The bill would create a copyright small claims court that would be headed by officers at the U.S. Copyright Office. The court would be opt-in, meaning that both plaintiffs and defendants would be required to agree to the process, and the damages it could claim would be limited to $15,000 per infringed work and $30,000 total.
Though the legislation has strong bipartisan support, the act has received criticism over concerns of potential abuse. Nonetheless, rightsholder organizations have shown strong support for the CASE Act, saying it is a much needed step in reducing the cost of copyright litigation.
2: Musicologist Backs Up Copyright Infringement Claim Against Katy Perry on Day Two of ‘Dark Horse’ Trial
Next up today, Chris Eggertsen at Billboard reports that the trial over the Katy Perry Song Dark Horse is moving ongoing and not only has Katy Perry herself taken the stand but musicologists for the plaintiff are trying to make the argument that the songs involved are similar.
The case deals with Perry’s 2013 song Dark Horse and whether it is an infringement of the 2008 Christian rap song Joyful Noise. To that end, there has been a great deal of testimony including a musicologist that attempted to point out similarities between the works, other testimony to point to the millions of streams Joyful Noise had received before 2013 and around claims that one of the people who worked on Dark Horse, Chike Ojukwu, was also a producer credited on the album Joyful Noise was released on.
The defense, predictably, has been trying to poke holes on that by both distancing Ojukwu from Joyful Noise and minimizing the breadth the song had been heard.
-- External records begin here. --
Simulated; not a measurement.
{"formula": "Na2SrPaF8", "space_group": "I-4m2", "property": "Bader charges", "method": {"name": "r²SCAN, with Bader's analysis of the density", "program": "our DFT code", "known_error": "In our tests on over 100 crystals, our DFT code's and VASP's mean charges of an element differed by 0.01 e in the median, and by about 0.3 e at most, in perchlorates, where our DFT code's match a calculation with all the electrons."}, "notes": ["A Bader charge is not an oxidation state: in a salt it's usually smaller, and in an alloy it also counts how the atoms share the space.", "Our own script averages the atoms' charges, and gives any maximum of the density on a bond between two like atoms of a non-metal or metalloid to those atoms.", "The values leave out spin–orbit coupling.", "The remaining notes are on the crystal's structure and ground state.", "Few compounds of Pa have been made, so a missing competing phase is likelier than usual.", "A partly filled 5f shell has several states in r²SCAN, and a calculation can end in one that is up to 0.1 eV per atom above the lowest, with another gap and another ranking of the magnetic orders.", "r²SCAN puts the filled 5f levels of protactinium too high and the empty ones too low, so the real gap may be much wider than r²SCAN's, as it was by 1.5 to 2 eV in our tests of three dioxides.", "With spin–orbit coupling a gap in r²SCAN is usually too narrow, so it needn't be nearer the real one than the gap without.", "r²SCAN can choose the wrong magnetic order, or give one to a crystal that really has none."], "caution": "The crystal's structure or ground state is in some doubt; see the notes after the results.", "values": {"mean_charges_e": {"Na": 0.92, "Sr": 1.72, "Pa": 2.93, "F": -0.81}, "mean_basin_volumes_Å3": {"Na": 8.5, "Sr": 15.9, "Pa": 16.6, "F": 15.5}}, "structure": {"cell": {"a": 5.583, "c": 11.237}, "sites": [["Na", "2a", 0, 0, 0], ["Na", "2c", 0, 0.5, 0.25], ["Sr", "2b", 0, 0, 0.5], ["Pa", "2d", 0, 0.5, 0.75], ["F", "16j", 0.2379, 0.2599, 0.8689]], "relaxed_in": "r²SCAN", "starting_structure": "a calculated one from the Alexandria database"}, "ground_state": {"method": "r²SCAN", "program": "our DFT code", "energy_above_hull_meV_per_atom": 19, "magnetic_order": "ferromagnetic", "kind_of_order_is_decided_in_this_method": false}, "notes_on_the_results": {"notes": ["The remaining notes are on the crystal's structure and ground state.", "The ground state's moments on protactinium are the spins alone, without the orbital moments that spin–orbit coupling brings. The real moments on protactinium, and their order, may be quite different, or they may vanish.", "The magnetic order is undecided, since the lowest states are too close to rank with confidence."]}, "run_times": {"this_property": ["Our DFT code, r²SCAN single point with Bader charges (12 atoms, 256 k-points, spin-polarised): 52 s on 4 vCPUs (Intel Xeon)."]}}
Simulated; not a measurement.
{"formula": "Si2O3Cl2", "space_group": "R-3", "property": "refractive index and optical absorption", "method": {"name": "r²SCAN+rVV10 by independent particles, moved to HSE06's gap, without excitons, local fields, phonons or spin–orbit coupling", "program": "dft", "known_error": "In our tests on three crystals of molecules or rare-gas atoms the refractive index was 6 to 9% too high, partly because their relaxed cells are denser than the measured ones."}, "notes": ["The onsets rest on HSE06's gap, which is too narrow in such crystals, and leave out excitons, which lower a real edge and so take back much of that error, or reverse it. In our two tests, that gap lay 0.3 and 0.4 eV above the measured edge of absorption.", "The remaining notes are on the crystal's structure and ground state.", "In a crystal of molecules, the gap in r²SCAN+rVV10 was typically 35 to 45% narrower than by G₀W₀ in our tests."], "values": {"refractive_index_at_long_wavelengths": 1.55, "electronic_permittivity": 2.39, "refractive_index_at_589_nm": 1.56, "birefringence_at_long_wavelengths": 0.001, "birefringence_at_589_nm": 0.001, "abbe_number": 69, "onset_of_direct_absorption_at_1_per_μm_eV": 7.76, "onset_above_band_gap_eV": 0.43, "onset_of_direct_absorption_at_10_per_μm_eV": 9.12, "direct_absorption_at_589_nm_per_μm": 0, "efficiency_of_an_ideal_solar_cell_0.5_μm_thick_by_direct_absorption_percent": 0.0}, "structure": {"cell": {"a": 12.051, "c": 12.856}, "sites": [["Si", "6c", 0, 0, 0.2093], ["Si", "18f", 0.0077, 0.2135, 0.0694], ["O", "18f", 0.0049, 0.1287, 0.1674], ["O", "18f", 0.0807, 0.5458, 0.6646], ["Cl", "6c", 0, 0, 0.3653], ["Cl", "18f", 0.0256, 0.3164, 0.4533]], "relaxed_in": "r²SCAN+rVV10", "starting_structure": "a measured one from the Crystallography Open Database"}, "ground_state": {"method": "r²SCAN+rVV10", "program": "dft", "energy_above_hull_meV_per_atom": 34, "magnetic_order": "none"}, "notes_on_the_results": {"notes": ["Every transition is moved up by 1.06 eV, which makes the least direct gap 7.32 eV, as in HSE06. That is also its band gap.", "The transition across r²SCAN+rVV10's least direct gap, at Γ, is forbidden or nearly so: its Kane energy 2|p|²/m is under 0.01 eV. The first transition at that point whose mean Kane energy is 1 eV or more lies 0.39 eV higher.", "Direct absorption that is under 1 per μm, but can still matter in a thick piece, begins at the least direct gap of 7.32 eV.", "Some polarisation reaches 1 per μm at 7.74 eV, and at 7.87 eV all of them do, a spread of 0.13 eV. By axis, it is first reached at 7.74 eV across c and 7.87 eV along c.", "Up to 14 eV, the mean ε₂, smoothed by 0.1 eV, has peaks of 4.1 at 11.1 eV and 3.9 at 12.9 eV.", "The remaining notes are on the crystal's structure and ground state.", "Its volume ends 5% smaller than in the measured structure from which it began. The calculation leaves out thermal and zero-point expansion."]}, "run_times": {"this_property": ["HSE06 single point with band energies (28 atoms, 3×3×3 k-mesh, bands at 3 k-points): 39 s on 16 vCPUs (AMD EPYC).", "r²SCAN+rVV10 single point with independent-particle optics (28 atoms, 54 k-points, 193 bands, k·p interpolation between the k-points): 29 s on 16 vCPUs (AMD EPYC).", "r²SCAN+rVV10 single point with independent-particle optics (28 atoms, 54 k-points, 1 k-point for the optics, 69 empty bands): 17 s on 16 vCPUs (AMD EPYC).", "Together these used 23 vCPU-minutes."]}}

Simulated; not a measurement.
{"formula": "FeP4", "space_group": "P2_1/c", "property": "orbital make-up of the electronic states", "method": {"name": "r²SCAN, with Löwdin's projections of the states", "program": "our DFT code", "known_error": "In our tests on 61 crystals, our DFT code and VASP agreed within 0.05 eV on a centre and 1 point on a share nine times in ten, but another choice of orbitals often changes a share by 10 to 60% of itself, and typically moves a centre by 0.1 eV, or by 0.3 for an early metal's d and 0.7 for a metal's p."}, "notes": ["Our DFT code projects the states on free atoms' orbitals, made orthogonal by Löwdin's method, and our own script averages over energy, so counts and shares are approximate.", "A shell's centre is the mean energy of the middle 80% of its filled states, over all its element's atoms, and its marks are the means around their 10% and 90% points. Its count includes its share of the bonds, so a formally empty shell has one too.", "Energies are from the valence-band top, and states are counted down to −12 eV, or −17 for P 3p. A shell may have gaps between its marks, so its centre is a mean and needn't be a level. Weight in a distant band can pull a mark far out, and the centre too.", "The shares of the highest filled and the lowest empty state are means over any states that are degenerate with them. Those within 0.3 eV can differ, since a flatter band nearby can outweigh that state.", "The rest of the states lies in shells that aren't named, such as most elements' outer s, or in no orbital, as between the atoms. Most metals' empty p shells aren't projected on, so their neighbours' counts and shares take in part of that weight.", "The remaining notes are on the crystal's structure and ground state.", "A real form can lie above another if it is made at high pressure or temperature. DFT can also misrank two forms, as r²SCAN puts rutile above anatase, and hcp Co above bcc.", "r²SCAN puts the magnetic metals Cr, Fe and Co too low in energy beside many of their compounds, so one that has been made can seem unstable, most of all where that element is among its competing phases.", "The gap in r²SCAN is typically 20 to 30% too narrow, by our tests."], "caution": "The crystal's structure or ground state is in some doubt; see the notes after the results.", "values": {"filled_shells": {"Fe 3d": {"electrons_per_atom": 7.1, "centre_eV": -1.56, "lower_mark_eV": -4.2, "upper_mark_eV": -0.4}, "P 3p": {"electrons_per_atom": 3.4, "centre_eV": -4.6, "lower_mark_eV": -10.4, "upper_mark_eV": -1.4}}, "shares_within_0.3_eV_of_the_valence_band_top_percent": {"Fe 3d": 64, "P 3p": 30, "the rest": 6}, "shares_within_0.3_eV_of_the_conduction_band_bottom_percent": {"Fe 3d": 45, "P 3p": 30, "the rest": 25}, "shares_of_the_highest_filled_state_percent": {"Fe 3d": 56, "P 3p": 38, "the rest": 6}, "shares_of_the_lowest_empty_state_percent": {"Fe 3d": 48, "P 3p": 25, "the rest": 27}}, "structure": {"cell": {"a": 4.615, "b": 13.641, "c": 6.996, "beta": 101.57}, "sites": [["Fe", "2a", 0, 0, 0], ["Fe", "4e", 0.1427, 0.1695, 0.3812], ["P", "4e", 0.0725, 0.7249, 0.8644], ["P", "4e", 0.1961, 0.5535, 0.2506], ["P", "4e", 0.2636, 0.6129, 0.6953], ["P", "4e", 0.3455, 0.1072, 0.1466], ["P", "4e", 0.3687, 0.056, 0.5706], ["P", "4e", 0.4928, 0.2194, 0.9686]], "relaxed_in": "r²SCAN", "starting_structure": "a calculated one from the Materials Project"}, "ground_state": {"method": "r²SCAN", "program": "our DFT code", "energy_above_hull_meV_per_atom": 6, "magnetic_order": "none"}, "notes_on_the_results": {"notes": ["The remaining notes are on the crystal's structure and ground state.", "The crystal lies 6 meV per atom above another structure of this formula, a measured one (COD 1539808) in space group C2/c."]}, "run_times": {"this_property": ["Our DFT code, r²SCAN single point with density of states (30 atoms, 72 k-points, 384-point k-mesh for the density of states): 67 s on 16 vCPUs (AMD EPYC)."]}}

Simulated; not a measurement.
{"formula": "KZnF3", "space_group": "Pm-3m", "property": "the elastic constants, and the bulk, shear and Young's moduli, in HSE06", "method": {"name": "small strains in HSE06, starting from the crystal as relaxed in HSE06", "program": "dft", "run_in": "HSE06", "as_run": ["The DFT code strained the relaxed crystal in HSE06. Its stresses are corrected for a coarse k-mesh by runs of r²SCAN."], "in_general": "The crystal is relaxed in HSE06, with D3 dispersion if its ground state is in HSE06+D3 or has layers, chains or molecules, and strained slightly along each independent direction, in its magnetic order. Each cell's atoms are relaxed on a coarse k-mesh, and r²SCAN's change of stress on a fine one corrects for that, except in magnetic, correlated or nearly gapless insulators. The moduli are Hill's means at 0 K. The DFT code relaxes the crystal and each strained cell's atoms, and gives the stresses. Our own scripts combine them and fit the constants."}, "notes": ["The DFT code strained the relaxed crystal in HSE06. Its stresses are corrected for a coarse k-mesh by runs of r²SCAN."], "values": {"bulk_modulus_in_HSE06_in_GPa": 78, "shear_modulus_in_HSE06_in_GPa": 37, "Young's_modulus_in_HSE06_in_GPa": 97}, "structure": {"cell": {"a": 4.079}, "sites": [["K", "1a", 0, 0, 0], ["Zn", "1b", 0.5, 0.5, 0.5], ["F", "3c", 0, 0.5, 0.5]], "relaxed_in": "HSE06", "starting_structure": "a measured one from the Crystallography Open Database"}, "notes_on_the_results": {"notes": ["Elastic constants in GPa (atoms relaxed under strains of about 1%): C₁₁ = 131, C₁₂ = 51.1, C₄₄ = 35.9.", "A polycrystal, by Hill's mean: bulk modulus 77.6 GPa, shear modulus 37.4 GPa, Young's modulus 96.7 GPa, Poisson's ratio 0.29.", "Held at HSE06's lattice and not its own, and with its atoms relaxed, r²SCAN gives a bulk modulus of 75.7 GPa and a shear modulus of 37.4 GPa."]}, "run_times": {"this_calculation": ["r²SCAN relaxation in a fixed cell for the elastic constants, 3 runs (5 atoms, 256 k-points, 1 step): 3 to 5 s each on 4 vCPUs (AMD EPYC), summing to 13 s.", "HSE06 relaxation in a fixed cell for the elastic constants, 2 runs (5 atoms, 54 k-points, 1 step): 4 to 5 s each on 16 vCPUs (AMD EPYC).", "r²SCAN single point for the elastic constants, 4 runs (5 atoms): from 2 s (54 k-points) to 5 s (256 k-points) on 4 vCPUs, summing to 14 s.", "Together these used 4.2 vCPU-minutes."]}}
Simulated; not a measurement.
{"formula": "Rh3Zn7", "space_group": "C2/m", "property": "plasma frequency and Fermi velocity", "method": {"name": "r²SCAN", "program": "The DFT code and BoltzTraP2 26.3.1", "known_error": "In our tests on 28 metals, its plasma frequencies missed the measured ones by 13% in the median and were mostly too high, most of all in the magnets Fe and FeSn, at 1.7 and 2.6 times the measured."}, "notes": ["BoltzTraP2 interpolated the bands from 432 irreducible k-points. The sums over the Fermi surface are at 300 K, without spin–orbit coupling. The plasma frequency is Drude's, unscreened. All electrons are taken to have one mean free path λ, which isn't calculated. Correlations that make electrons heavier are left out."], "structure": {"cell": {"a": 13.651, "b": 3.844, "c": 5.253, "beta": 101.72}, "sites": [["Rh", "2a", 0, 0, 0], ["Rh", "4i", 0.1883, 0, 0.6118], ["Zn", "2c", 0, 0, 0.5], ["Zn", "4i", 0.2042, 0, 0.1212], ["Zn", "4i", 0.3912, 0, 0.6926], ["Zn", "4i", 0.4019, 0, 0.189]], "relaxed_in": "r²SCAN", "starting_structure": "a calculated one from the Alexandria database"}, "values": {"plasma_frequency_eV": 4.79, "rms_fermi_velocity_1e5_m_per_s": 6.75, "resistivity_times_mean_free_path_1e-16_ohm_m2": 15.5, "lowest_plasma_frequency_eV": 3.73, "highest_plasma_frequency_eV": 5.6, "resistivity_times_mean_free_path_along_best_axis_1e-16_ohm_m2": 11.8, "resistivity_times_mean_free_path_along_worst_axis_1e-16_ohm_m2": 22.7}, "ground_state": {"method": "r²SCAN", "program": "dft", "energy_above_hull_meV_per_atom": 14, "magnetic_order": "none"}, "notes_on_the_results": {"notes": ["The plasma frequency is 5.60 eV at 18° from the normal to the bc plane, 4.84 along b and 3.73 at 18° from c, with a root mean square of 4.79. On their own k-mesh, these sums have 0.26 states per eV and atom at the Fermi level.", "The resistivity times λ is 11.8 × 10⁻¹⁶ Ω m² at 16° from the normal to the bc plane, 15.3 along b and 22.7 at 16° from c, with a harmonic mean of 15.5."]}, "run_times": {"this_property": ["r²SCAN single point with band energies, 3 runs (10 atoms, 360 k-points): from 13 s (bands at 432 k-points) to 14 s (bands at 320 k-points) on 16 vCPUs (AMD EPYC), summing to 41 s.", "BoltzTraP2, band interpolation and Boltzmann transport, 2 runs (10 atoms, 5 bands): 8 s (432 irreducible k-points) and 9 s (163 irreducible k-points) on 4 vCPUs (AMD EPYC).", "Together these used 12 vCPU-minutes."]}}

They are also working to counter the similarity arguments by noting differences in the works and that similar overlaps can be found between the two songs and much older works.
Finally today, Ashley Cullins at The Hollywood Reporter Esquire reports that supermodel Gigi Hadid has gotten a lawsuit against her dismissed and has the Supreme Court to thank for it.
Hadid was sued by the photo agency Xclusive-Lee in January after she posted a photo of herself on to her Instagram. The photo was taken by a professional photographer and, according to the plaintiffs, Hadid had no authorization to post it. However, the case has now been tossed since Xclusive-Lee did not have a completed registration from the U.S. Copyright Office at the time it filed the lawsuit.
Recently, the Supreme Court ruled that plaintiffs needed to have a completed registration from the U.S. Copyright Office before they file a lawsuit. Before then, many courts allowed cases to move forward with just the registration having been applied for. It is unclear if Xclusive-Lee plans to refile the case with the completed registration.